Born and raised in New York, COCO 144...
participated in the first wave of subway writing and was a founding member of UGA, a group that was formed in 1972 with twenty of the best writers in the city. For him, coming to the Wynwood Walls with his longtime friend and contemporary PHASE 2 was a great opportunity to go back to the roots of things and to represent the early writers, painters and expressionists of the subway art form. He describes his pieces: "On the left-hand side I did a COCO 144, sort of an old school blockbuster, and on the right side I did some of the work I'm doing now. I think it was a good parallel. The old and the new."
In the new Wynwood Doors area that opened up in 2010, COCO was the first to paint the roll-down gates that are emblematic of urban environments. He initially planned to use stencils, but because of the uneven surface of the gates he changed his approach and used spray paint freely to create the atmospheric backgrounds and abstract and figurative forms that we see. "I adapted to the surface, and I found it a great challenge to paint on gates, which I had never done before." As a nocturnal person, he particularly enjoyed being able to work at night, which for him has a certain energy and spirit.

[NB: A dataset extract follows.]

Simulation summary

We ran transition-state theory on ωB97M-V//r2SCAN+rVV10 on the reaction O-H* + InMe3 → O-InMe2* + CH4 (InMe3 = trimethylindium) on OH-terminated amorphous SiO2 (4.1 OH nm⁻²) (1.45 nm² cell, gas at 10 Pa) (remark: r2SCAN+rVV10 missed its lab check on sticking probabilities; one patch of a glass that a learned potential made; the slab has a lower form) and found that its log10 of the site-normalized net reaction rate in s⁻¹ at 150 °C, with competing channels neglected is 3.8, its log10 of the site-normalized net reaction rate in s⁻¹ at 250 °C, with competing channels neglected is 2.9, its log10 of the site-normalized net reaction rate in s⁻¹ at 350 °C, with competing channels neglected is 2.3 and its log10 of the site-normalized net reaction rate in s⁻¹ at 450 °C, with competing channels neglected is 1.9. When gaseous Ti(iPr)(OMe)3 is calculated with PBE0-D3(BJ), the dipole moment is 1.58 D, the HOMO eigenvalue is -6.35 eV, the calculated H-L gap is 5.92 eV, the E_ZPVE is 569.7 kJ/mol, the standard entropy S° at 298 K is 557 J/(mol K) and the harmonic frequency of the strongest IR band is 1205 1/cm. We ran HSE06 (relaxed in HSE06) on the F_O defect in a-In-Ga-Zn-O with a cation ratio of In:Ga:Zn = 2:1:1 (at an O site originally bonded to Zn at 1.91 Å, Zn at 1.95 Å, In at 2.18 Å, In at 2.28 Å, Fermi level at the conduction band minimum, against ½F2 and ½O2) (remark: a learned potential made the glass; not checked against measurements; one site in one model) and found that its E_f (q = +1) is -0.89 eV. When a Ti interstitial defect in Ge (in the growth that favours it most, with chemical potentials relative to the elements of -1.34 eV for Ti) is calculated with r2SCAN with HSE06 band edges (remark: an unsure finite-size correction; a lower state may be missing; the defect may not keep this charge in a larger cell; not checked against measurements), the formation energy at the VBM for charge state +3 is 3.00 eV. We ran DFT-HSE06 on OH-for-S substitution in a free-standing octahedral (1T) PtS2 monolayer (remark: such values missed their lab check) and found that its (+/0) level relative to the valence band maximum is 1.39 eV, its donor ionization energy (+/0) is 1.30 eV, its absolute (+1/0) transition level (vacuum level = 0) is -5.62 eV, its acceptor ionization energy (0/-) is 2.22 eV, its (0/-) level's depth below the conduction band minimum is 0.46 eV and its absolute (0/-1) transition level (vacuum level = 0) is -4.79 eV. We ran ωB97M-V//r2SCAN+rVV10 on SiH2Cl2 on pristine cubic (bixbyite) In2O3(111) (coverage 0.56 per nm², reacted: split into SiH2Cl (on O) and Cl (on In), 1 Si-Cl bond opened) (remark: not checked against measurements; other products may be lower) and found that its reactive chemisorption energy, gas-phase reference (negative = exothermic) is -3.24 eV. When strontium-doped HfO2 in the polar Pca2_1 phase, Sr on 3.12% of cation sites with compensating V_O on 1.56% of O sites ((001) film at 0% biaxial strain, one quasi-random Hf31SrO63 cell) is calculated with DFT-r2SCAN (remark: not checked against measurements), the mean strain-clamped static permittivity, electronic plus ionic is 21.8, the clamped out-of-plane dielectric constant of the film (static) is 22.7, the ε∞ (mean) is 4.65, the low-frequency dielectric constant along [100], the long axis, at constant strain is 19.5, the εb at fixed strain (static) is 23.1 and the clamped static relative permittivity along the polar axis c is 22.7. We ran r2SCAN+rVV10 on a cluster of 5 Mn atoms on a 1L h-BN sheet (unreacted with the surface) (remark: this method missed its lab check; the flat form may be barely stable, or a saddle; its magnetic state differs between methods) and found that its energy of the heaped or upright form less the flat-lying form is -1.45 eV. We ran scalar-relativistic CCSD(T) on the Ni–Y pair (neutral atoms, isolated) (lowest electronic state found, relative to the separate atoms) (remark: not checked against measurements; less sure, as one determinant describes the pair poorly) and found that its interaction potential at an internuclear distance of 1 Å is 103.0 eV, its interaction potential at an internuclear distance of 1.1 Å is 62.09 eV and its interaction potential at an internuclear distance of 1.2 Å is 37.06 eV. When the etch step *Hf + *OH + HF(g) + NH3(g) → *Hf-F + H2O(g) + NH3(g) (HF turning OH into H2O, with NH3 as the proton's relay) on hydroxylated monoclinic HfO2(-111) bearing 2.3 μ1-OH, 2.3 bridging OH and 2.3 H2O per nm² (1.31 nm² cell) is calculated with HSE06-D3(BJ)//r2SCAN+rVV10 (remark: not checked against measurements; a better way to the gas may need less; the product is barely a minimum), the E_des,total (both gaseous products) is 1.74 eV. We ran transition-state theory on r2SCAN+rVV10 on the reaction Hf(OtBu)4 → C16H35HfO4* + H* (by C-H scission; Hf(OtBu)4 = tetrakis(tert-butoxo)hafnium) at a full inhibitor layer of acetic acid (bound by AcOH → C2H3O2* + ½ H2; 7.4 per nm²), less one molecule per cell, on pristine W(110) (1.48 nm² cell, gas at 10 Pa) (remark: not checked against measurements; a higher saddle may lie on the way; assumes that the H is carried off; with estimated vibrations) and found that its log10 of the site-normalized net reaction rate in s⁻¹ at 150 °C, with competing channels neglected is -34.4, its log10 of the site-normalized net reaction rate in s⁻¹ at 250 °C, with competing channels neglected is -29.3 and its log10 of the site-normalized net reaction rate in s⁻¹ at 350 °C, with competing channels neglected is -25.8. When a Ga atom (with a share of the trapped electrons; neighbours O at 1.84, 1.94, 2.04 and 2.12 Å; nearest metal In at 2.76 Å; 1.73 Å from the defect) at an O vacancy (charge 0; the missing O was bonded to 3 In and 1 Ga; nearest metals Ga at 1.7 Å, In at 2.0 Å, In at 2.5 Å, In at 2.7 Å and In at 3.2 Å) in amorphous indium gallium oxide with an atomic In:Ga ratio of 1:1 is calculated with r2SCAN ΔSCF (remark: not checked against measurements; a learned potential made the glass; it may ionize in a larger cell), the Ga 2p core-level binding energy shift relative to the Ga average in the defect-free film is -0.88 eV. We ran r2SCAN-D4//ωB97X-D3(BJ) on the gas-phase ion-pair formation e⁻ + Ru(allyl)2(CO) → Ru(allyl)2⁻ + CO⁺ + e⁻ (remark: not checked against measurements) and found that its thermochemical threshold at 0 K is 14.92 eV. When Rh(211): Si2* → 2 Si* is calculated with harmonic transition-state theory on rev-vdW-DF2 (remark: this method missed its lab check on barriers; an adsorbate's atoms are at most weakly bonded to each other; the barrier may be too low, as DFT didn't follow the whole path), the log10(kf/s⁻¹) at 200 °C is 7.2, the log10(kf/s⁻¹) at 300 °C is 8.2 and the log10(kf/s⁻¹) at 400 °C is 8.9. We ran RPBE-D3//r2SCAN+rVV10 on adsorbed CF3COOH on Si(111):H with every surface Si site bearing one H (coverage 0.87 per nm², reacted: C2H2O2F3 (with H from the surface, on Si)) (remark: not checked against measurements; other products may be lower) and found that its reactive chemisorption energy, gas-phase reference (negative = exothermic) is -1.07 eV. When O_Al in γ-TiAl(110) (Al termination, depth 5.5 Å) (indices of the four-atom cell, O relaxes off the site) is calculated with RPBE on rescaled rev-vdW-DF2 geometries (remark: the same calculation in rev-vdW-DF2 missed its lab check on pure metals), the substitution energy ΔE_sub (O reservoir: H2O gas minus H2, Al reservoir: solid Al) is 0.86 eV. We ran DFT-r2SCAN on a Zn atom (bonded to 4 O; 3.67 Å from the defect) at an O vacancy holding one H (charge +1; as H on metal; the missing O was bonded to 2 In, 1 Ga and 1 Zn; nearest metals In at 2.0 Å, Zn at 2.2 Å, In at 2.8 Å, Ga at 3.3 Å and Ga at 3.5 Å) in a-InGaZnO4 (cooling rate 270 K/ps) (remark: not checked against measurements; a learned potential made the glass; includes a lasting rearrangement of the glass; without the cell's charged background, about 0.2 eV higher per unit of positive charge; with the core hole its sign may differ) and found that its Zn 1s binding energy shift in the initial-state approximation, relative to the Zn mean in the pristine film is -0.04 eV and its Zn 1s BE shift (initial state only, same atom, defective minus pristine) is 0.03 eV. When oxygen vacancy (V_O) in amorphous indium gallium zinc oxide with In:Ga:Zn = 5:1:3 (mean over O sites bonded to 2 In + 1 Ga) is calculated with DFT-r2SCAN (remark: a learned potential made the glass; not checked against measurements), the ΔE_site relative to the average oxygen site (charge +2) is 0.17 eV. When a Ga atom (with a share of the trapped electrons; neighbours O at 1.86, 1.90 and 1.94 Å; nearest metal In at 2.76 Å; 3.07 Å from the defect) at interstitial H (charge -1; as a hydroxyl; nearest metals Zn at 2.7 Å, Ga at 2.7 Å, Zn at 2.7 Å, In at 2.8 Å and In at 3.0 Å) in amorphous In-Ga-Zn-O (In:Ga:Zn = 4:2:3) is calculated with LAK on r2SCAN geometries (remark: such values missed their lab check; a learned potential made the glass; metals trap two of the electrons, and in HSE06 such forms are almost never as stable as charge +1; includes a lasting rearrangement of the glass), the ⁷¹Ga quadrupolar coupling constant C_Q is 17.8 MHz and the EFG tensor asymmetry is 0.70. When gaseous Ir(C5Me5)(cod) (name: (1,5-cyclooctadiene)(pentamethylcyclopentadienyl)iridium) is calculated with binary-encounter-Bethe (BEB) theory on Hartree-Fock orbitals with an ωB97M-V threshold (remark: not checked against measurements; Hartree-Fock's electronic state may differ from DFT's), the k_ion (Maxwellian electrons, kBT = 2 eV) is 2.2e-15 m³/s, the k_ion (Maxwellian electrons, kBT = 3 eV) is 1.3e-14 m³/s, the k_ion (Maxwellian electrons, kBT = 5 eV) is 7.2e-14 m³/s and the k_ion (Maxwellian electrons, kBT = 10 eV) is 3.5e-13 m³/s. We ran optB88-vdW//rev-vdW-DF2 on the reaction Al(N(CH3)2)(Me-amd)* → Al(Me-amd)* + N(CH3)2* on Al/Co-terminated CoAl(110) (Me-amd: N,N'-dimethylacetamidinate) (remark: the same calculation in rev-vdW-DF2 missed its lab check) and found that its intrinsic activation energy of the surface step, from the adsorbed reactant is 0.80 eV. We ran r2SCAN on HSE06 geometries on a N-for-O substitution adjacent to an O vacancy defect in ZnO (charge +2, spin 1/2, about Cs symmetry, nucleus: O with 4 Zn at 1.89 to 2.00 Å, 3.2 Å from the atom with the most spin, mean of 2 alike) (remark: in a test radical the isotropic part was over 25% off the all-electron value) and found that its isotropic ¹⁷O HFCC is -1.31 MHz and its A_dip(¹⁷O) (A∥ = A_iso + 2A_dip) is -2.05 MHz. When an O atom (bonded to 3 Ga; 3.07 Å from the defect) at interstitial H (charge -1; as a hydroxyl; nearest metals Zn at 2.4 Å, Zn at 2.5 Å, Zn at 2.6 Å, Zn at 2.8 Å and Ga at 2.8 Å) in amorphous gallium zinc oxide with an atomic Ga:Zn ratio of 2:1 is calculated with LAK on r2SCAN geometries (remark: such values missed their lab check; a learned potential made the glass; metals trap two of the electrons, and in HSE06 such forms are almost never as stable as charge +1; includes a lasting rearrangement of the glass), the C_Q (e²qQ/h) of ¹⁷O is 3.34 MHz. When gaseous Ta(tBu)F3 (name: (tert-butyl)trifluorotantalum) is calculated with ωB97M-V//ωB97X-D3(BJ) (remark: not checked against measurements), the adiabatic ionization energy (rearranged cation) is 6.51 eV. When the gas-phase reaction SiH2Me2 + H2O → SiH2Me(OH) + CH4 is calculated with PBE0-D3(BJ), the absolute wavenumber of the transition state's imaginary normal mode is 1333 1/cm, the dTS(O-H), breaking bond is 1.203 Å, the dTS(Si-C), breaking bond is 2.213 Å, the interatomic distance between carbon and hydrogen in the transition state, for the bond that forms is 1.392 Å and the interatomic distance between silicon and oxygen in the transition state, for the bond that forms is 1.917 Å. We ran HSE06 on r2SCAN geometries on an O atom (bonded to 1 In, 2 Ga and 2 Zn; to 1 In, 2 Ga and 1 Zn without the defect; 3.44 Å from the defect) at an O vacancy holding one H (charge -1; as H on metal; the missing O was bonded to 3 In and 1 Zn; nearest metals In at 1.7 Å, In at 2.1 Å, In at 2.5 Å, In at 2.7 Å and Zn at 3.7 Å) in amorphous In-Ga-Zn-O (In:Ga:Zn = 3:1:2) (remark: such values missed their lab check; a learned potential made the glass; it may ionize in a larger cell; metals trap two of the electrons, and in HSE06 such forms are almost never as stable as charge +1) and found that its C_Q (e²qQ/h) of ¹⁷O is 3.35 MHz. We ran PBE0-D3(BJ)//ωB97X-D3(BJ) on the product complex of the gas-phase protolysis Ni(CH2CHCH2)Cp + CH3OH → Ni(CH2CHCH2)(CH3O) + CpH (singlet) (remark: not checked against measurements) and found that its H(298 K) − ΣH(free reactants, 298 K) is 61.5 kJ/mol. When an O atom (bonded to C; O-C 1.15 Å) of intact adsorbed tricarbonyl(1,3-cyclohexadiene)ruthenium on bare Cu(111) surface (coverage 1.14 per nm²) is calculated with RPBE ΔSCF on r2SCAN+rVV10 geometries (remark: not checked against measurements; at best metastable, as a reacted form is lower), the core-level O 1s binding-energy shift (relative to O bonded to C in gaseous Ru(chd)(CO)3, after adding the adsorbate-free surface's work function) is -1.40 eV. When the CsCl-type RuAl Σ3 (112)[1-10] symmetric tilt boundary with interstitial F (1.15 solute atoms per nm²) is calculated with PBEsol + Landauer transport (remark: the same calculation in r2SCAN missed its lab check on pure metals' clean boundaries; may not be converged), the increase in resistance-area product over the clean boundary is 0.118 fΩ m², the Sharvin-corrected specific resistance is 0.740 fΩ m², the mean electron reflection probability is 50.3 % and the Landauer conductance divided by cross-sectional area is 0.6792 ×10¹⁵ S/m². We ran RPBE//r2SCAN+rVV10 on the reaction La* + 3 F* + TMEDA(g) → La vacancy + LaF3(TMEDA)(g) (TMEDA = tetramethylethylenediamine) at a top La atom (originally bonded to 9 F) on LaF3(0001) (1.33 nm² cell) (remark: not checked against measurements) and found that its overall energy of reaction per atom etched is 1.98 eV. When the etch step *AuBr + *Br → AuBr2(g) (the Au is an adatom, and takes Br from the terrace) on Au(111) with its terrace covered by 3.4 Br per nm² (1.16 nm² cell) is calculated with r2SCAN+rVV10 (remark: not checked against measurements), the surface reaction energy before product desorption is -0.50 eV. When an isolated pair of neutral Sn and Tl atoms (lowest electronic state found, classical scattering by the repulsive part of the potential, Tl striking Sn at rest, by laboratory energy) is calculated with scalar-relativistic r2SCAN (remark: not checked against measurements), the nuclear stopping cross section at 272 eV is 743 eV Å², the nuclear stopping cross section at 817 eV is 1480 eV Å², the nuclear stopping cross section at 2722 eV is 2860 eV Å² and the nuclear stopping cross section at 8165 eV is 4820 eV Å².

COCO was invited to return to the Wynwood Doors to paint portraits for its 2011 reopening. "I'm going to do a portrait of Alice Coltrane because I've been influenced by her music. The other portrait I'm going to do, to balance things, is of Abdul Mati Klarwein. I was influenced by a lot of the album covers that he did, and I don't think he's been celebrated the way I want to celebrate him. It was the music that I was listening to during my youth and that influenced me artistically. Same with Alice Coltrane, I really like the voyages that Alice's music took me on." For his third portrait, COCO honored a notable and elusive individual who he respects.